Motta v. Clark, 2016 ABQB 211 (CanLII)
Once in a while, a case comes along provoking some sobering thought. Motta v. Clark is one such case. It raises the issue about the potential liability for personal injury damages arising from the seemingly simple act of inviting a friend over to the house for a social evening.
Ronald Clark invited his good friend Joe Motta over to his house on a Friday evening for a social night in Clark’s “man cave”, his garage. There was a history of Clark entertaining friends in his garage and Motta had been invited to drink beer and socialize on numerous prior occasions. While the evidence showed that both Motta and Clark had consumed a substantial amount of beer both in the time leading up to and during the evening in question, alcohol was found not to factor into what ultimately transpired.
Historically, when Clark entertained friends in his garage, it was his practice and that of his guests to urinate in the backyard when the need was called for. They did not use the bathroom in the house. On this particular night, however, Motta apparently needed to have a bowel movement and asked Clark if he could use the bathroom in the house. Clark was happy to oblige telling Motta to use the upstairs bathroom.
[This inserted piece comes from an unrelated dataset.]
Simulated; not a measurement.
{"formula": "GeIrSe", "space_group": "P2_1", "property": "electric field gradients and quadrupole couplings", "method": {"name": "r²SCAN", "program": "our DFT code", "known_error": "In our tests on 74 crystals, 83 quadrupole couplings of various elements lay typically 10% from the measured ones, and within 25% four times in five, though small ones can be far off."}, "notes": ["The gradients are for atoms at rest. Vzz is the tensor's principal value of largest size. A coupling is the size of eQVzz/h, for the isotope's tabulated quadrupole moment Q (Stone, IAEA, INDC(NDS)-0833, 2021). A site's number counts its element's sites in the structure's order. The gradients are calculated with harder PAW data than usual, which can change the gradients at elements other than Ir by about a tenth.", "Spin–orbit coupling is left out, which can move the gradients at and beside Ir. In our tests it moved some heavy elements' by next to nothing, and Bi's in Bi₂Se₃ by over half.", "The remaining notes are on the crystal's structure and ground state.", "With spin–orbit coupling a gap in r²SCAN is usually too narrow, so it needn't be nearer the real one than the gap without."], "caution": "Some of these results are doubtful; see the notes after them.", "structure": {"cell": {"a": 6.167, "b": 6.13, "c": 6.267, "beta": 113.92}, "sites": [["Ge", "2a", 0.1481, 0, 0.1285], ["Ge", "2a", 0.345, 0.494, 0.4279], ["Ir", "2a", 0.2708, 0.139, 0.5432], ["Ir", "2a", 0.2771, 0.64, 0.0442], ["Se", "2a", 0.1539, 0.7529, 0.6243], ["Se", "2a", 0.3368, 0.2591, 0.9382]], "relaxed_in": "r²SCAN", "starting_structure": "a calculated one from the Alexandria database"}, "values": {"sites": {"Ge1": {"Vzz_1e21_V_per_m2": 17.8, "asymmetry": 0.47, "isotope": "73Ge", "quadrupole_coupling_size_MHz": 84.4, "highest_NQR_line_MHz": 13.8}, "Ge2": {"Vzz_1e21_V_per_m2": -20.5, "asymmetry": 0.39, "isotope": "73Ge", "quadrupole_coupling_size_MHz": 97.1, "highest_NQR_line_MHz": 16.0}, "Se1": {"Vzz_1e21_V_per_m2": -8.23, "asymmetry": 0.41}, "Se2": {"Vzz_1e21_V_per_m2": 9.51, "asymmetry": 0.62}}}, "ground_state": {"method": "r²SCAN", "program": "our DFT code", "energy_above_hull_meV_per_atom": 43, "magnetic_order": "none"}, "notes_on_the_results": {"notes": ["By Löwdin's projections, Ir1's d orbitals hold 8.00 electrons, and dxy + dx²−y² − (dxz + dyz)/2 − dz² is +0.12, with z along the axis of Vzz; Ir2's d orbitals hold 7.98 electrons, and dxy + dx²−y² − (dxz + dyz)/2 − dz² is +0.15, with z along the axis of Vzz. These counts move charge from anions to cations, so they compare only between sites with like neighbours, and to about 0.03 electron. A positive imbalance makes Vzz more positive, but uneven p orbitals, which aren't counted, often outweigh it.", "The gradient at Ir1 and Ir2 is less sure than the known error says. In our repeats of gradients over 0.3 × 10²¹ V/m² that passed our other checks, our DFT code's and VASP's sizes differed by over a quarter at 17 of 48 sites of Ni and 12 of 44 of Ir, against 4% of all others.", "The remaining notes are on the crystal's structure and ground state.", "The crystal lies 43 meV per atom above another structure of this formula, one built by analogy with a form of IrGeAs, in space group P2_1/c.", "At its size, the gap in r²SCAN is typically 20 to 40% too narrow, by our tests, and can be under half the real one."]}, "run_times": {"this_property": ["Our DFT code, r²SCAN single point with electric field gradients (12 atoms, 180 k-points, 800 eV cutoff): 1.9 min on 4 vCPUs (AMD EPYC).", "Our DFT code, r²SCAN single point (12 atoms, 180 k-points): 51 s on 4 vCPUs (AMD EPYC).", "Together these used 11 vCPU-minutes."]}}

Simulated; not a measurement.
{"formula": "SnGeSe2", "space_group": "P2_1/m", "property": "band gap", "method": {"name": "HSE06, without phonons or spin–orbit coupling, but for the values that name the coupling", "program": "dft", "known_error": "In our tests on 27 semiconductors to which it gave under 1 eV, HSE06 missed the measured gap by 0.2 eV on average."}, "notes": ["HSE06's band edges were sought on its k-mesh, at points where the ground state's bands lie at or near their edges, and where its own levels pointed to a narrower gap. So a place that symmetry doesn't fix is usually taken from those bands, and is only rough.", "The change that spin–orbit coupling makes to the gap is from HSE06 made self-consistent with it.", "Coordinates of k are in the reciprocal axes of the conventional cell."], "caution": "The crystal's structure or ground state is in some doubt; see the notes after the results.", "values": {"band_gap_eV": 0.98, "gap_type": "indirect", "valence_top_at": "near k = (0.4, 0, −0.39)", "conduction_bottom_at": "near k = (0.01, 0.36, 0.01)", "least_direct_gap_eV": 1.3, "least_direct_gap_at": "near k = (0.42, 0, −0.38)", "band_gap_with_spin_orbit_eV": 0.97, "least_direct_gap_with_spin_orbit_eV": 1.29}, "structure": {"cell": {"a": 4.562, "b": 3.962, "c": 11.282, "beta": 90.44}, "sites": [["Sn", "2e", 0.1061, 0.25, 0.1223], ["Ge", "2e", 0.3724, 0.25, 0.6207], ["Se", "2e", -0.0072, 0.25, 0.3603], ["Se", "2e", 0.4847, 0.25, 0.8444]], "relaxed_in": "r²SCAN+rVV10", "starting_structure": "a calculated one from the Open Quantum Materials Database"}, "ground_state": {"method": "r²SCAN+rVV10", "program": "dft", "energy_above_hull_meV_per_atom": 29, "band_gap_eV": 0.8, "band_gap_with_spin_orbit_eV": 0.79, "magnetic_order": "none"}, "notes_on_the_results": {"notes": ["The remaining notes are on the crystal's structure and ground state.", "Another structure of this formula, one from the Materials Project in space group Pmc2_1, lies 8 meV per atom below the crystal."]}, "run_times": {"this_property": ["HSE06 single point with band energies, 2 runs (8 atoms): 10 s (18 k-points, bands at 3 k-points) and 22 s (72 k-points, bands at 9 k-points) on 16 vCPUs (AMD EPYC).", "HSE06+SOC single point with band energies (8 atoms, 18 k-points, bands at 3 k-points): 67 s on 16 vCPUs (AMD EPYC).", "Together these used 26 vCPU-minutes."]}}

For reasons unimportant to this review, Clark several weeks prior had disabled the motion sensor lighting meant to illuminate the back of the house at night in the vicinity of the outside entrance. The house was in complete darkness with no lights turned on inside or out. Motta was able to find the back door entry to the house. He opened the door, stepped onto the landing inside the door with his left foot and began reaching around in the dark with his right arm for a light switch which he thought was on the wall to the left just inside the entrance. He then brought his right foot through the door expecting to place it on the landing inside the door. Instead, his right foot came down on the first step of the staircase leading to the basement from the left side of the landing inside the back entrance. He tumbled down the staircase suffering significant injuries. At trial, only the question of liability for the injuries remained to be determined by the court.
Liability in this case, turned on the Occupiers’ Liability Act of Alberta, a statute very similar to occupiers’ liability legislation in other parts of Canada including Nova Scotia. All versions of occupiers’ liability legislation across Canada impose some variation of the duty on the occupier of a property to “take such care as in all the circumstances of the case is reasonable to see the visitor will be reasonably safe in using the premises for the purposes for which the visitor is invited or permitted by the occupier to be there or is permitted by law to be there.”
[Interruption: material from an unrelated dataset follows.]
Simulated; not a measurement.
{"formula": "BaMgO2", "space_group": "P3_121", "property": "elastic stiffness", "method": {"name": "r²SCAN, from the stresses under strains of about 1% with the atoms relaxed, at 0 K", "program": "dft", "known_error": "In our tests of r²SCAN on semiconductors and insulators without moments, the bulk modulus was typically 6% from the measured one (167 crystals), and the shear modulus 4%, mostly too high (57)."}, "notes": ["The constants are the independent ones, in Voigt's notation, with x along a and y in the plane of a and b.", "The first three moduli are a polycrystal's, as Hill's means of Reuss's and Voigt's bounds, and they give the sound speeds and the Debye temperature. The hydrostatic bulk modulus is a single crystal's, in the limit of zero pressure. The minimum conductivity is Cahill's estimate of what vibrations alone would carry in the same solid fully disordered, at high temperature, and isn't the crystal's.", "An elastically stable crystal can still have unstable vibrations.", "The remaining notes are on the crystal's structure and ground state.", "The gap in r²SCAN is typically 20 to 30% too narrow, by our tests."], "values": {"bulk_modulus_GPa": 86.4, "shear_modulus_GPa": 42.7, "young_modulus_GPa": 110, "poisson_ratio": 0.29, "elastically_stable": true, "elastic_constants_GPa": {"C11": 144, "C12": 64.0, "C13": 55.7, "C33": 140, "C44": 45.1, "C14": -3.4}, "density_g_per_cm3": 4.74, "hydrostatic_bulk_modulus_GPa": 86.4, "bulk_modulus_bounds_GPa": [86.4, 86.5], "shear_modulus_bounds_GPa": [42.5, 42.8], "universal_anisotropy_index": 0.04, "bulk_over_shear_modulus": 2.03, "young_moduli_along_x_y_z_GPa": [107, 107, 110], "linear_compressibilities_along_x_y_z_per_TPa": [3.69, 3.69, 4.2], "longitudinal_sound_speed_km_per_s": 5.5, "transverse_sound_speed_km_per_s": 3.0, "mean_sound_speed_km_per_s": 3.35, "debye_temperature_K": 388, "minimum_lattice_thermal_conductivity_W_per_m_K": 0.97}, "structure": {"cell": {"a": 5.901, "c": 6.753}, "sites": [["Ba", "3a", 0.3453, 0, "1/3"], ["Mg", "3b", 0.4248, 0, "5/6"], ["O", "6c", 0.1308, 0.702, 0.9599]], "relaxed_in": "r²SCAN", "starting_structure": "a calculated one from the Materials Project"}, "ground_state": {"method": "r²SCAN", "program": "dft", "energy_above_hull_meV_per_atom": 55, "magnetic_order": "none"}, "run_times": {"this_property": ["r²SCAN relaxation in a fixed cell for the elastic constants, 5 runs (12 atoms, 5×5×5 k-mesh): from 16 s (2 steps) to 93 s (4 steps) on 4 vCPUs, summing to 3.8 min."]}}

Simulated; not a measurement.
{"formula": "La2NiCu3Si4", "space_group": "P-4m2", "property": "plasma frequency and Fermi velocity", "method": {"name": "r²SCAN", "program": "The DFT code and BoltzTraP2 26.3.1", "known_error": "In our tests on 28 metals, its plasma frequencies missed the measured ones by 13% in the median and were mostly too high, most of all in the magnets Fe and FeSn, at 1.7 and 2.6 times the measured."}, "notes": ["BoltzTraP2 interpolated the bands from 312 irreducible k-points. The sums over the Fermi surface are at 300 K, without spin–orbit coupling. The plasma frequency is Drude's, unscreened. All electrons are taken to have one mean free path λ, which isn't calculated. Correlations that make electrons heavier are left out."], "structure": {"cell": {"a": 4.146, "c": 9.783}, "sites": [["La", "2g", 0, 0.5, 0.2484], ["Ni", "1a", 0, 0, 0], ["Cu", "1b", 0.5, 0.5, 0], ["Cu", "1c", 0.5, 0.5, 0.5], ["Cu", "1d", 0, 0, 0.5], ["Si", "2g", 0, 0.5, 0.6282], ["Si", "2g", 0, 0.5, 0.8809]], "relaxed_in": "r²SCAN", "starting_structure": "a guess, made by putting other elements into another crystal's structure, and relaxing or resizing it with learned potentials"}, "values": {"plasma_frequency_eV": 4.82, "rms_fermi_velocity_1e5_m_per_s": 6.42, "resistivity_times_mean_free_path_1e-16_ohm_m2": 13.8, "lowest_plasma_frequency_eV": 4.76, "highest_plasma_frequency_eV": 4.95, "resistivity_times_mean_free_path_along_best_axis_1e-16_ohm_m2": 13.5, "resistivity_times_mean_free_path_along_worst_axis_1e-16_ohm_m2": 13.9}, "ground_state": {"method": "r²SCAN", "program": "dft", "energy_above_hull_meV_per_atom": 6, "magnetic_order": "none"}, "notes_on_the_results": {"notes": ["The plasma frequency is 4.76 eV in the ab plane and 4.95 along c, with a root mean square of 4.82. On their own k-mesh, these sums have 0.36 states per eV and atom at the Fermi level.", "The resistivity times λ is 13.9 × 10⁻¹⁶ Ω m² in the ab plane and 13.5 along c, with a harmonic mean of 13.8."]}, "run_times": {"this_property": ["r²SCAN single point with band energies (10 atoms, 256 k-points, bands at 56 k-points): 27 s on 4 vCPUs (AMD EPYC).", "r²SCAN single point with band energies, 4 runs (10 atoms, 256 k-points): from 14 s (bands at 126 k-points) to 23 s (bands at 320 k-points) on 16 vCPUs (AMD EPYC), summing to 79 s.", "BoltzTraP2, band interpolation and Boltzmann transport, 3 runs (10 atoms, 4 bands): from 7 s (56 irreducible k-points) to 9 s (312 irreducible k-points) on 4 vCPUs (AMD EPYC), summing to 23 s.", "Together these used 24 vCPU-minutes."]}}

The court determined that it was reasonably foreseeable by Clark that a visitor entering the back door of his house in the dark and without any light on in or outside the house might, even if exercising care, risk falling down the basement stairs. That reasonable foreseeability gave rise to a duty of care owed by Clark to Motta to ensure the house was reasonably safe for the purpose for which Clark invited Motta to use it.
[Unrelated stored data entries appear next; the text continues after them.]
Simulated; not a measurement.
{"formula": "CaMn4S8", "space_group": "R-3m", "property": "band gap", "method": {"name": "HSE06, without phonons or spin–orbit coupling", "program": "dft", "known_error": "In our tests HSE06 left no gap in two magnets that are measured to have one of about 1 eV or more."}, "notes": ["The calculation keeps the crystal's symmetry, so it could miss a gap that needs orbitals or charges to order, or atoms to pair.", "The remaining notes are on the crystal's structure and ground state.", "Without a U, r²SCAN can turn an insulating sulfide or selenide with moments into a metal, as r²SCAN did GaV₄S₈ in our tests, though most such metals had no gap in HSE06 either.", "r²SCAN can give a metal moments that are too large, or that the real one lacks, and can choose the wrong order."], "caution": "The crystal's structure or ground state is in some doubt; see the notes after the results.", "structure": {"cell": {"a": 6.926, "c": 20.029}, "sites": [["Ca", "3a", 0, 0, 0], ["Mn", "3b", 0, 0, 0.5], ["Mn", "9d", 0.5, 0, 0.5], ["S", "6c", 0, 0, 0.231], ["S", "18h", 0.1611, 0.8389, 0.1009]], "relaxed_in": "r²SCAN", "starting_structure": "a calculated one from the Materials Project"}, "values": {"band_gap_eV": 0.0}, "ground_state": {"method": "r²SCAN", "program": "dft", "energy_above_hull_meV_per_atom": 43, "band_gap_eV": 0.0, "magnetic_order": "ferrimagnetic", "kind_of_order_is_decided_in_this_method": false}, "notes_on_the_results": {"notes": ["It isn't counted as a half-metal in HSE06: the minority spin has a gap of 1.08 eV, but the Fermi level lies at or beyond its lower edge.", "The remaining notes are on the crystal's structure and ground state.", "Learned potentials relaxed some other structures of this formula and put them higher, and DFT didn't calculate them, so one may still be lower.", "The magnetic order is undecided, since the lowest states are too close to rank with confidence.", "The Mn ions lie on a symmetry axis and, by a rough count from the net moment, may have their d level partly filled, and no run started from a Jahn–Teller distortion that alternates from ion to ion. So r²SCAN could have missed a gap that needs such a distortion, or an order of the orbitals or charges."]}, "run_times": {"this_property": ["HSE06 single point (13 atoms, 4×4×4 k-mesh, spin-polarised): 36 s on 16 vCPUs (AMD EPYC).", "HSE06 single point (13 atoms, 4×4×4 k-mesh, spin-polarised): 33 s on 32 vCPUs (AMD EPYC).", "PBEsol+U single point, 6 runs (13 atoms, 16 k-points, spin-polarised): 6 to 11 s each on 4 vCPUs (AMD EPYC), summing to 49 s.", "PBEsol+U search for the lowest filling of the orbitals (13 atoms, 16 k-points, spin-polarised, light settings): 10 s on 4 vCPUs (AMD EPYC).", "Together these used 31 vCPU-minutes."]}}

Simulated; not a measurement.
{"formula": "KSmP2S7", "space_group": "P2_1/c", "property": "band gap", "method": {"name": "HSE06, without phonons or spin–orbit coupling", "program": "our DFT code", "known_error": "In our tests on six semiconductors with 4f electrons in the core, HSE06's gap was narrower than the measured one, mostly an edge of absorption, by 0.35 eV on average and by up to 0.6."}, "notes": ["HSE06's band edges were sought on its k-mesh, at points where the ground state's bands lie at or near their edges, and where its own levels pointed to a narrower gap. So a place that symmetry doesn't fix is usually taken from those bands, and is only rough.", "Real 4f levels can lie within the gap, and absorb light below it.", "Coordinates of k are in the reciprocal axes of the conventional cell.", "The remaining notes are on the crystal's structure and ground state.", "Sm is calculated as trivalent, with its 4f electrons held in the core, so their moment and levels are left out. Its PAW file is pslibrary's, regenerated with an added f projector that was set by agreement with VASP.", "Sm's empty 4f level may really lie below the conduction band, and narrow the gap."], "structure": {"cell": {"a": 9.716, "b": 12.418, "c": 9.049, "beta": 90.19}, "sites": [["K", "4e", 0.1058, 0.192, 0.1301], ["Sm", "4e", 0.3581, 0.6427, 0.6075], ["P", "4e", 0.2248, 0.6031, 0.9776], ["P", "4e", 0.3162, 0.0353, 0.8025], ["S", "4e", 0.1286, 0.7083, 0.1117], ["S", "4e", 0.1317, 0.5562, 0.7904], ["S", "4e", 0.1668, 0.5264, 0.4307], ["S", "4e", 0.2522, 0.0509, 0.5788], ["S", "4e", 0.3507, 0.1921, 0.8531], ["S", "4e", 0.409, 0.6707, 0.9257], ["S", "4e", 0.4871, 0.5576, 0.3212]], "relaxed_in": "r²SCAN", "starting_structure": "a measured one from the Crystallography Open Database"}, "values": {"band_gap_eV": 3.75, "gap_type": "indirect, but nearly direct", "valence_top_at": "zone-boundary point k = (0, 0.5, 0)", "conduction_bottom_at": "Γ", "least_direct_gap_eV": 3.76, "least_direct_gap_at": "near k = (0.02, 0.26, 0.11)"}, "ground_state": {"method": "r²SCAN", "program": "our DFT code", "energy_above_hull_meV_per_atom": 0, "band_gap_eV": 3.05, "magnetic_order_without_4f_moments": "none"}, "notes_on_the_results": {"notes": ["At their nearest, the two edges' k-points lie 0.25 Å⁻¹ apart."]}, "run_times": {"this_property": ["Our DFT code, HSE06 single point with band energies (44 atoms, 4 k-points, bands at 5 k-points): 6.2 min on 32 vCPUs (AMD EPYC)."]}}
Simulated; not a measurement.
{"formula": "CrP3O9", "space_group": "C2/c", "property": "effective masses", "method": {"name": "r²SCAN+U without spin–orbit coupling or phonons, as the bare bands' conductivity masses, averaged over each edge's carriers at 300 K", "program": "The DFT code and BoltzTraP2 26.3.1"}, "notes": ["A carrier's mass is the harmonic mean over directions.", "The distance to the next band is the least at one k-point, among the states within 0.1 eV of the edge.", "The moments are held in their order, which a real crystal may have lost at 300 K. Another order, even of nearly the same energy, can halve or double a heavy mass.", "Values are capped at 50 mₑ. A heavier mass is only rough, and the interpolation's noise can make it far too light.", "These masses can depend strongly on the U, and with the same U two codes differed by a quarter in one of our tests. Real carriers in such a crystal may hop as small polarons, which are left out.", "The remaining notes are on the crystal's structure and ground state.", "In our tests on oxides, the gap in r²SCAN with a U missed measured ones by 0.5 eV on average, and was about as often too wide as too narrow.", "r²SCAN+U can choose the wrong magnetic order, or give one to a crystal that really has none."], "caution": "Some of these results are doubtful; see the notes after them.", "structure": {"cell": {"a": 13.074, "b": 6.457, "c": 9.355, "beta": 126.18}, "sites": [["Cr", "4c", 0.25, 0.25, 0], ["P", "4e", 0, 0.4553, 0.25], ["P", "8f", 0.1145, 0.0952, 0.1791], ["O", "4a", 0, 0, 0], ["O", "8f", 0.0571, 0.311, 0.1775], ["O", "8f", 0.1025, 0.4271, 0.9074], ["O", "8f", 0.1403, 0.0288, 0.8314], ["O", "8f", 0.2236, 0.1321, 0.1709]], "relaxed_in": "r²SCAN+U (U = 1 eV on Cr)", "starting_structure": "a calculated one from the Materials Project"}, "values": {"electron_mass_mₑ": 37, "electron_masses_by_direction_mₑ": {"along c": 23, "along b": 30, "normal to the bc plane": "over 50"}, "electron_density_of_states_mass_mₑ": 13, "effective_density_of_conduction_states_at_300_K_per_cm3": 1.1e+21, "distance_to_the_next_conduction_band_of_its_spin_eV": 0.0, "hole_mass_mₑ": 17, "hole_masses_by_direction_mₑ": {"along b": 13, "normal to the ab plane": 16, "along a": 28}, "hole_density_of_states_mass_mₑ": 8.0, "effective_density_of_valence_states_at_300_K_per_cm3": 5.7e+20, "distance_to_the_next_valence_band_of_its_spin_eV": 0.0}, "ground_state": {"method": "r²SCAN+U", "program": "dft", "energy_above_hull_meV_per_atom": 11, "magnetic_order": "antiferromagnetic"}, "notes_on_the_results": {"notes": ["Electrons: 23.0 mₑ along c, 29.9 along b and 210 normal to the bc plane, with a harmonic mean of 36.7. Their density-of-states mass, with all bands and valleys, is 12.7 mₑ. At the edge's own wavevector, the next band of its spin lies 0.10 eV higher. Among the states within 0.1 eV of the edge, that vertical distance falls to zero.", "The magnetic cell is twice as large as the crystal's primitive cell. That folds the bands, so the next band can be the same one, brought from another wavevector.", "The remaining notes are on the crystal's structure and ground state.", "The crystal lies 11 meV per atom above another structure of this formula, a measured one (COD 2106239) in space group P2_1/c."], "on_the_method": {"known_error": "We have no test on magnets or on bands as narrow as its electrons' and holes', whose masses depend strongly on the functional and the U, and whose real carriers often hop as small polarons."}}, "run_times": {"this_property": ["r²SCAN+U single point with band energies, 7 runs (52 atoms, 60 k-points, spin-polarised): from 34 s (bands at 5 k-points) to 2.5 min (bands at 160 k-points) on 16 vCPUs (AMD EPYC), summing to 12 min.", "BoltzTraP2, band interpolation and Boltzmann transport (52 atoms, 20 bands, 98 irreducible k-points): 5 s on 4 vCPUs (AMD EPYC).", "Together these used 3.2 vCPU-hours."]}}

The trial judge found that Clark breached his duty of care to Motta. Clark had invited Motta to join him for a social evening in his garage. He permitted Motta to access the Clark residence for the purpose of using the upstairs washroom. Clark knew that the outside lights at the back door of his house had been disabled. He also knew that there were no lights on in the house when he told Motta he could enter the house and use the bathroom. Clark knew that Motta would have to reach out over the stairwell to get the light switch he needed to turn on in order to see where he was going. The first step down the staircase to the basement was virtually on the immediate left as one entered the door from outside. In all of this, Clark was found to have breached his duty to Motta to ensure that the house was reasonably safe under the circumstances to authorize Motta to enter the house and use the washroom.
On the other hand, the court also found that Motta contributed in some measure to the cause of his own injuries. He could have returned to the garage to request Clark’s assistance in finding the lights in the house. He had a lighter and a cell phone that he could have used to provide enough illumination to note the stairs and find the light switch. In the end, the court apportioned liability 2/3rds to Clark and 1/3rd to Motta.
The case reminds us that unintended accidents can happen on our properties whenever we invite people to our homes for social reasons or otherwise. While we all carry house insurance that in many cases will cover these accidents, there may be things we’ve done (e.g., like disabling motion sensor lights designed to illuminate important areas at night)that might possibly void our coverage. Even with insurance protection, it is useful to be reminded from time to time, that when we invite friends over to our homes, we owe them a legal duty to ensure our properties are reasonably safe for their use.